Water levels are so low that somewhere on the Coventry Canal we came across a party of scouts who had got their boat thoroughly stuck. Martyn and I weren’t on the boat at the time, the girls were doing a great job in charge. The scouts didn’t have a boat pole (that they could find!) so Bailey and Anna attached a line and gave them a tug to get them going. Of course we grounded ourselves in the process, but we know how to get free!
We’d planned to journey with Bailey and Anna from Lichfield to Rugby, and had a lot of fun on the way. They bought cheese and sweets from a couple of tradingboats, we found a fabulous deli in Brinklow and we enjoyed several pub visits.

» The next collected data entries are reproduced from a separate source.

Computed values

With r2SCAN+rVV10, we obtain for AlCl3 on GaN(0001) with the top Ga atoms 75% OH- and 25% H2O-covered (molecular adsorption, coverage 0.95 nm⁻²) (remark: the slab has an unscreened polarization field; the surface is metastable, as it has a lower form; a bond of the surface opens) a shortest Al-O bond length between adsorbate and surface of 1.93 Å, a min. d(H···Cl), H-bond with surface O-H as the donor of 1.91 Å and a largest-magnitude change in Al-Cl bond length on adsorption (signed) of 0.239 Å.
With a collision-limit estimate on CCSD(T)//PBE0-D3(BJ) with Lindemann falloff, we obtain for the gas-phase reaction cyclo[C(CH3)CH2CH2CHCHCH] → cyclo[C(CH3)CH2CHCHCHCH] + H (remark: not checked against measurements) a lg(k_upper / s⁻¹) at 300 °C, 100 Pa of N2 of -12.3.
Calculations on B interstitial at the (101)[010] symmetric tilt GB in θ-CuAl2 (areal solute density 1/0.92 nm⁻²) with PBEsol (remark: not checked against measurements; a lower structure of the clean boundary exists) yield a solute-induced change in the work of separation per solute atom in the Rice-Wang model, lowest-energy site on either fracture surface (negative = embrittling) of 0.03 eV.
Calculations on SiBr3CH3_ads → SiBr2CH3_ads + Br_ads on silicon-terminated TaSi2(10-12) with optB88-vdW//rev-vdW-DF2 (remark: not checked against measurements) yield a ΔEr (each adsorbed species calculated separately) of -0.95 eV.
Calculations on a C atom (in C2H6Al; bonded to 3 H and Al; one of 2 alike) of the adsorbed product of the step N-H* + AlMe3 → N-AlMe2* + CH4 on β-Si3N4(0001) with 6.0 NH2 and 6.0 NH per nm² (coverage 0.67 per nm²) with r2SCAN ΔSCF on r2SCAN+rVV10 geometries (remark: not checked against measurements; the product may have lower forms) yield a shift in C 1s binding energy from that of C bonded to 3 H and Al in gaseous trimethylaluminum (TMA) of -2.62 eV, a C 1s BE shift (initial-state only, vs. C bound to 3 H and Al in Me3Al gas) of -1.29 eV and a final-state (screening) part of the C 1s shift (relative to C bonded to 3 H and Al in gaseous AlMe3) of -1.33 eV.
Calculations on chlorine substituting for oxygen in amorphous indium gallium zinc oxide (In:Ga:Zn = 1:3:2) (parent site O, CN = 4: Ga 1.82 Å, Zn 1.99 Å, Zn 2.00 Å, Zn 2.02 Å, Fermi level: CBM, references: ½Cl2, ½O2) with HSE06 (relaxed in HSE06) (remark: a learned potential made the glass; not checked against measurements; one site in one model; includes a lasting rearrangement of the glass) yield a formation energy of the defect in the -1 charge state of 2.94 eV.
Calculations on interstitial H in amorphous In-Ga-Zn oxide (In:Ga:Zn = 1:1:4) (charge +1, as a hydroxyl whose O is bonded to Zn at 1.97 Å, Zn at 1.97 Å, In at 2.30 Å, with the next O 1.54 Å from H) with r2SCAN (remark: a learned potential made the glass; this method's wavenumbers just missed their lab check) yield a harmonic vibrational frequency of the O-H stretch of 2774 1/cm, an O–H bond length of 1.012 Å and a Bader charge of H of 0.63 e.
With r2SCAN, we obtain for heavily silicon-doped GaN (P63mc, 2.78% of the nitrogen replaced, 1.2×10²¹ dopant atoms/cm³) (non-SOC calculation, ordered array of neutral impurities, host at its undoped r2SCAN lattice constants) (remark: not checked against measurements) a band velocity relative to the undoped band's (corrected for the array's band folding, valence band, at the level that one hole per dopant would reach) of 0.96, a Bloch character retained by the unfolded valence band at the energy to which one hole per dopant would empty it of 68 %, a share of the band on Si (valence band, at the level that one hole per dopant would reach) of 0.3 % and a share of the band on the replaced atom before doping (valence band, at the level that one hole per dopant would reach) of 2.1 %.
With B2GP-PLYP-D3(BJ)//ωB97X-D3(BJ), we obtain for gaseous OsCp⁻ (triplet, anion of: (cyclopentadienyl)osmium) (remark: a ground state's spin is unsure) a ΔE_elec (quintet − triplet) of 0.40 eV.
Calculations on a Ta interstitial defect (Ta_i) in gallium phosphide (growth conditions chosen to minimise the dopant's formation energy, Ta chemical potential -1 eV referenced to the element) with r2SCAN with HSE06 band edges (remark: a lower state may be missing; not checked against measurements) yield a formation energy at the VBM for charge state +2 of 3.17 eV, a formation energy at the VBM for charge state +1 of 4.11 eV, a formation energy at the VBM for charge state 0 of 5.52 eV, a formation energy at the VBM for charge state -1 of 7.38 eV and a formation energy ΔEf with the Fermi level at the center of the bandgap of 5.24 eV.
Calculations on the reaction O-H* + Hf(MeCp)2Me(OMe) → O-Hf(MeCp)2(OMe)* + CH4 (Hf(MeCp)2Me(OMe) = methoxo(methyl)bis(methylcyclopentadienyl)hafnium) at a full inhibitor layer of acetylacetone (enol) (bound by Hacac + OH* → C5H7O2* + H2O; 3.3 per nm²) on amorphous HfO2 film surface with an areal OH density of 6.7/nm² (1.19 nm² slab cell, gas phase at 10 Pa) with transition-state theory on optB88-vdW//r2SCAN+rVV10 (remark: not checked against measurements; a higher saddle may lie on the way; a spectator ligand has slipped on or left its metal; a surface atom is drawn up, over an unknown barrier; an unconfirmed saddle; one patch of a glass that a learned potential made; the separated products may be too high; with estimated vibrations) yield a log10 of the site-normalized net reaction rate in s⁻¹ at 150 °C, with competing channels neglected of -24.0, a log10 of the site-normalized net reaction rate in s⁻¹ at 250 °C, with competing channels neglected of -20.4 and a log10 of the site-normalized net reaction rate in s⁻¹ at 350 °C, with competing channels neglected of -17.9.
With transition-state theory on rev-vdW-DF2//r2SCAN+rVV10, we obtain for the reaction HfCp(OMe)3 → Hf(C5H5)(OMe)2* + OMe* (HfCp(OMe)3 = (cyclopentadienyl)trimethoxohafnium) on pristine Mo(110) (1.12 nm² slab cell, gas phase at 10 Pa) (remark: this method missed its lab check on sticking probabilities; with estimated vibrations) a log10 of the surface reaction rate constant relative to the adsorbed state, k in s⁻¹, T = 250 °C of 8.9.
With r2SCAN+rVV10, we obtain for a Ni interstitial defect (Ni_i) in rhombohedral germanium telluride a nearest-neighbour Ni–Ge distance, charge state 0 of 2.32 Å.
With r2SCAN, we obtain for interstitial Pt in wurtzite ZnO [P63mc] a nearest-neighbour Pt–O distance, charge state +4 of 2.05 Å and a nearest-neighbour Pt–O distance, charge state +2 of 2.04 Å.
Calculations on antipolar o-HfO2 (Pbca) doped with 6.25 cat.% Sc and with F on 3.12% of the anion sites (relaxed lattice parameters and positions (zero stress), one Hf30Sc2O62F2 SQS, no configurational averaging) with PBEsol (remark: not checked against measurements) yield a shortest pseudocubic lattice parameter of 4.990 Å, a bpc (apc ≤ bpc ≤ cpc) of 5.052 Å and a pseudocubic long-axis length of 5.215 Å.
With r2SCAN+rVV10//rev-vdW-DF2, we obtain for monoclinic Nb6C5 (remark: not checked against measurements) a Gf at 200 °C (harmonic phonon calculation) of -0.721 eV per atom, a Gf at 300 °C (harmonic phonon calculation) of -0.717 eV per atom and a Gf at 400 °C (harmonic phonon calculation) of -0.713 eV per atom.
With HISS, we obtain for a P–vacancy defect pair (P_C–v_Si) in 4H-silicon carbide (on the hexagonal site of C and the quasi-cubic site of Si, magnetic moment 1 μB at charge -2 and 0 μB at charge -3, metastable configuration at charge -3) (remark: the same atoms are lower as another defect; this method missed its lab check) a (2-/3-) thermodynamic transition level above the valence band edge of 3.08 eV and a (2-/3-) thermodynamic transition level below the conduction band edge of 0.60 eV.
With optB88-vdW//rev-vdW-DF2, we obtain for AlH3Br_ads → AlH2Br_ads + H_ads on aluminum-terminated Al3Ti(110) (remark: this method puts whole depositions too far uphill) a ΔEr (each adsorbed species calculated separately) of -0.10 eV.
With r2SCAN with semicore states, we obtain for a Zn atom (bonded to 4 O at 1.91 to 2.09 Å) in a-InGaZnO4 model prepared by cooling at 270 K/ps (melt-quench model no. 5, without defects) (remark: such values missed their lab check; a learned potential made the glass) a ⁶⁷Zn NQCC (C_Q) of 25.9 MHz.
With r2SCAN+rVV10, we obtain for Ca replacing Pb at the 180° (100) DW in tetragonal-phase PbTiO3 (a and b locked to those of SrTiO3, defect with q = 0 at (0, 0, 0) (non-polar parent cell, fractional), A_wall = 65 Å² per defect, flat-wall switching path) (remark: not checked against measurements) an Ea for the wall step through the defect, easier direction of 0.317 eV, an energy barrier for the domain wall to step through the defect in the harder direction of 0.345 eV, an overall energy barrier for the domain wall to pass the defect, easier direction of 0.349 eV, an overall DW propagation barrier across the defect site (harder direction) of 0.349 eV and a pristine-wall migration barrier for the same area of wall of 0.317 eV.
With PBE0-D3(BJ)//ωB97X-D3(BJ), we obtain for the gas-phase dissociative ionization e⁻ + TaCl5(NH3) → TaCl4(NH3)⁺ + Cl + 2 e⁻ (remark: not checked against measurements) a thermochemical onset at 0 K of 10.41 eV.
Calculations on a single Mo adatom on Ta(110) with Pb in a quarter of its top layer with RPBE (remark: not checked against measurements; the adatom is metastable, as it's lower once it enters or rearranges the surface; the added element's arrangement is assumed) yield a hopping diffusion barrier E_hop along the lowest-barrier direction of 1.241 eV and an Ea for exchange with a surface atom of 0.572 eV.
With CCSD(T)//PBE0-D3(BJ), we obtain for the gas-phase reaction SiH3(NEtMe) → SiH4 + MeN=CHMe (remark: not checked against measurements) a heat of reaction at 298 K (ΔH, negative if exothermic) of 112.9 kJ mol⁻¹.
With rev-vdW-DF2//r2SCAN+rVV10, we obtain for the reaction SiH3CH3(g) → SiH3* + CH3* (dissociative adsorption) at two top atoms that surface each other across a trough (bare Si and bare Si) on H/Si(110) surface, H-covered everywhere but the reaction site (1.25 nm² slab cell) (remark: not checked against measurements) a pre-reaction adsorption energy, negative when bound of -0.25 eV and a reaction energy relative to the separated reactants of -2.21 eV.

There was a lot of wildlife in evidence, mainly rats. We were in one of the Atherstone locks when one decided to use the stern of the boat as a bridge from one side of the lock to the other. The next day as well as a dead one in the canal there was a live one swimming alongside the boat. I also spotted a cheeky squirrel using a telegraph wire as a tightrope. The wildlife highlight of the week was a water vole on the towpath practically running over Bailey’s foot!
Because none of us can help overachieving, we went far beyond Rugby and ended up at Long Buckby on the Grand Union Canal, where the girls had to leave to fly home. That gave us a couple of days to cruise down as far as Stowe Hill, the first place where many years ago I ever got involved in winding a narrowboat. And a right mess up that was! I think we do a bit better these days.

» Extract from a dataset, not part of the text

First-principles data

We ran hybrid DFT (HSE06) on the monoclinic ZnInGa (0 0 1) surface (space group No. 12) (film thickness 17.9 Å) and found that its density of states within about 0.2 eV of the Fermi level is 0.342 states/eV per atom.
We ran PBEsol+D3(BJ) on tetragonal BaAg2O2 (space group No. 141) and found that its energy of formation is -1.25 eV per atom.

Pleased you had a fabulous week with the Americans. Bailey must find our canals very different to the C&O back home. We can remember crossing it whilst exploring quaint old Georgetown. You were lucky to get some rain but a lot more is needed especially up north so you can get back to your mooring. No doubt we’ll soon be moaning about too much and flooding! Enjoy your pub lunches and pints. Love from us both xx
Back in the winter Bailey video called us from Washington. She found the canal there and one of the locks and was delighted that she knew how to work a boat through it. On the whole we’ve found the US canals we’ve seen very different to ours. We have no plans to navigate the Intracoastal Waterway on Beau Romer!
I’m so sorry to hear about the low water!! Of course this makes me want to do a journey with you both. I’ve always been enthralled with this story. You actually romanticized the rats. 😝😝. Love to you both a d safety!!